According to new data released by the UIS, literacy rates for adults and youths continue to rise. Young women aged 15-24 are making the strongest gains, but still lag behind young men.
In 2012, 87% of female youths had basic literacy skills, compared to 92% of male youths. Overall, 60% of all countries with data had youth literacy rates of 95% or higher.
Youth literacy rate, 2012 or latest year with data
The global adult literacy rate, for the population 15 years and older, was 80% for women and 89% for men in 2012. At the national level, around 40% of countries with data had adult literacy rates of 95% or higher.

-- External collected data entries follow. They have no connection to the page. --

Simulation summary

crystal  space group  measured  functional  result
La8Be7AlGe4Si4  P63mc, hexagonal  -  r2SCAN  density 5.27 g/cm³; energy above competing phases 1 meV/atom; cohesive energy 4.67 eV/atom; states at Fermi level 0.41 per eV per atom
Sc2SeS2  Fddd, orthorhombic  -  r2SCAN+rVV10  density 3.52 g/cm³; energy above competing phases 1 meV/atom; cohesive energy 5.59 eV/atom
MgGaAl2ZrN5  R3m, rhombohedral  -  r2SCAN  density 4.60 g/cm³; energy above competing phases 76 meV/atom; cohesive energy 5.49 eV/atom
Sr4SiSe2  P21/m, monoclinic  -  r2SCAN  density 3.93 g/cm³; energy above competing phases 66 meV/atom; cohesive energy 3.91 eV/atom; states at Fermi level 0.08 per eV per atom
lithium manganese copper phosphide Li3Mn4CuP4  P4/nmm, tetragonal  -  r2SCAN  density 3.73 g/cm³; energy above competing phases 8 meV/atom; cohesive energy 3.59 eV/atom
zirconium tin oxide ZrSn2O6  Pbcn, orthorhombic  -  r2SCAN  density 6.48 g/cm³; energy above competing phases 31 meV/atom; cohesive energy 5.71 eV/atom
MgC2  P42/mnm  density = 2.1 g/cm³ (tetragonal)  r2SCAN  density 2.10 g/cm³; energy above competing phases 310 meV/atom; cohesive energy 5.34 eV/atom
TiMo6Se6S2  R-3  -  r2SCAN  density 6.66 g/cm³; energy above competing phases 64 meV/atom; cohesive energy 4.68 eV/atom; states at Fermi level 0.29 per eV per atom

DFT results

| crystal | symmetry | system | method | computed lowest direct band-gap energy E_dir [eV] | lab value |
|---|---|---|---|---|---|
| AsGa | No. 136 | - | HSE06 | 1.317 | AsGa (zincblende, F-43m): band gap = 1.4 eV |
| BeHgS3Zn | No. 44 | -1.5% biaxial strain in the (100) plane | ωB97X | 7.188 | - |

Adult literacy rate, 2012 or latest year with data
Despite these gains, 781 million adults still could not read or write – two-thirds of them (496 million) were women. In more than a dozen countries, mostly in sub-Saharan Africa, fewer than half of all adults had basic literacy skills. Among youths, 126 million were illiterate, of which 77 million were female. Even though the size of the global illiterate population is shrinking, the female proportion has remained virtually steady at 63% to 64%.
New data available from Afghanistan
For more than 50 countries, updated literacy rates are available in the UIS Data Centre, among them Afghanistan, which reported new literacy data to the UIS for the first time in over 30 years. In 2011, 32% of the adult population of Afghanistan could read and write, compared to 18% in 1979.
The youth literacy rate increased from 30% in 1979 to 47% in 2011. Gender disparity remains high in Afghanistan, with only 18% of adult women able to read and write, compared to 45% of adult men. Among youths between 15 and 24 years, the situation is improved, with a female literacy rate of 32% and a male literacy rate of 62% in 2011.